Justice Sotomayor wrote a scathing dissent. I can’t say I disagree with her about throwing out the evidence but if the cop learns that there is a warrant during an unlawful stop he is obligated to make the arrest and search the person. The arrest itself can’t be suppressed and the person still goes to jail until the original warrant is cleared up.
I also don’t see how this decision will lead to an increase in unlawful stops. If the police really want to target a segment of the population they can (and do) make “stop & check ID” stops without sufficient legal cause. Having evidence thrown out would be an annoyance but the real goal is to simply make the arrest. The court won’t order someone arrested on an existing warrant released because the stop was bad.
Don’t get me wrong. I don’t condone such practices. I just don’t think this case will make them any more common than they already are. The remedy for victims these tactics would to sue for violations of civil rights or to make enough noise that someone (FBI?) would look into the allegations. The increased use of body cams should also cut down on unlawful stops.
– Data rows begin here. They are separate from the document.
Neural-network predictions for materials that may not exist:

crystal, space group, system, method, remark, result
Cd1 Ga1 In1 Te4, "I-4, #82", -, ML-r2SCAN, -, K0 27.5 GPa
Au1 Hf1 Zn2, "F-43m, #216", -, ML-r2SCAN, -, formation energy from the elements -0.29 eV per atom
Hf3NbC2N2, R-3m, (01-18) surface, ML-RPBE, -, DFT-RPBE adsorption energy E_ads of H -0.18 eV
K1 Lu1 O3, "P-31c, #163", -, ML-HSE06, -, estimated electronic band gap 5.01 eV
Ba1 Fe2 La2 S3 Te4, "Pnma, #62", -, ML-r2SCAN and r2SCAN+rVV10, -, high-frequency dielectric constant 10.7
P4mm PbTiO3(210) on P-43m Cu3TaS4(110), -, -, ML-r2SCAN+rVV10 with HSE06 band edges, -, VBM of PbTiO3 relative to Cu3TaS4 -0.71 eV
interface of InGaAs (31.25% In) with AlAsSb (56.25% Sb) on a (001) GaAs substrate, -, -, ML-HSE06 with spin–orbit coupling, this method failed a lab check, CBM of AlAs0.4375Sb0.5625 relative to In0.3125Ga0.6875As 0.33 eV
Al1 F6 K1 Mg1, "P-31c, #163", -, ML-r2SCAN, -, formation energy from the elements -3.71 eV per atom
LiBrO3 in bilayer form, -, -, ML-r2SCAN+rVV10, this method failed a lab check, work of separation 0.334 J m⁻²
Co2 Ru4 S1 Sn1, "P-6m2, #187", -, ML-r2SCAN, -, intraband plasma frequency 3.63 eV
largely disordered Al3Pt on amorphous Al2O3 with 4.5 O/nm² between them, -, -, ML-r2SCAN, a learned potential made the glass, ideal work of separation with unrelaxed surfaces 2.72 J m⁻²
interface of LaAl0.25Y0.75O3 with Ba0.5Sr0.5ZrO3 on a (001) PrScO3 substrate, -, -, an ML model of a dielectric-dependent hybrid with spin–orbit coupling, this method failed a lab check, CBM of Ba0.5Sr0.5ZrO3 relative to LaAl0.25Y0.75O3 -1.70 eV
Nb6 W7, "R-3m, #166", -, ML-PBEsol, -, G 91 GPa
P63/mmc MoTe2(0001) on R-3m LaCuO2(11-20), -, -, ML-r2SCAN+rVV10 with HSE06 band edges, -, VBM of MoTe2 relative to LaCuO2 0.12 eV
amorphous N61Au33Ti6, -, -, ML-r2SCAN, a learned potential made the glass, volumetric mass density 8.64 g/cm3
F6 In1 Lu1 V1, "P312, #149", "(0001) surface, from the bulk band edges", ML-HSE06, -, VBM depth below vacuum 4.87 eV
Au9 Rh1 Y5, "I4, #79", (110) surface, ML-r2SCAN, -, surface energy γ 1.07 J m⁻²
Pd1 Si3 Ti5, "P6_3/mcm, #193", (11-22) surface, ML-PBEsol, -, surface energy γ 2.16 J m⁻²
Bi(01-12)/GaSb(110) stack, -, -, ML-r2SCAN+rVV10 with HSE06 band edges, this method failed a lab check, Schottky barrier to the conduction band 0.62 eV
In4Ga5Sn2, P2/m, (111) surface, ML-RPBE, -, DFT-RPBE adsorption energy E_ads of C 3.76 eV
1L WSe2 in contact with WSi2(110), -, -, ML-r2SCAN+rVV10, -, work of separation without relaxation 0.67 J m⁻²
Co4Ge3Sb6Se3, R-3, -, ML-HSE06, -, estimated electronic band gap 0.86 eV
1L MoS2 in contact with Ni(110), -, -, ML-r2SCAN+rVV10 with HSE06 band edges, this method failed a lab check, Schottky barrier to the conduction band 0.77 eV
LaPb3 contact on SiGe(001), -, -, ML-r2SCAN with HSE06 band edges, this method failed a lab check, Schottky barrier to the conduction band 0.39 eV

## P63/mmc MnTe(10-10) on I4/mmm CaO2(001), fit 2
ML-r2SCAN+rVV10 results
remark: this method failed a lab check
interfacial work of separation: 0.32 J/m2

## 1L α-In2Se3 (octahedral In down) contacted by NiSi2(111)
ML-r2SCAN+rVV10 with HSE06 band edges results
remark: this method failed a lab check
n-SBH: -0.44 eV

## YCu5(10-10)/Ca3SnO(110)
ML-r2SCAN+rVV10 with HSE06 band edges results
remark: this method failed a lab check
n-SBH: 0.61 eV

## CsBaTaO4 in P4/nmm, tetragonal, at 300 kelvin
ML-r2SCAN meta-GGA results
isotopically pure κ_ph: 3.9 W/(m·K)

BTW, It also helps if you don’t have warrants out for your arrest. If Steiff didn’t, he would most likely walked away from that encounter. The fact that so many people seem to have them doesn’t make it OK. Until the criminal justice system is completely overhauled, its a good idea to go to court and pay your fines when your supposed to. The local courts where I live will go to great lengths to accommodate people who have trouble paying fines by way of very reasonable payment plans. I can’t speak for what goes on in big cities.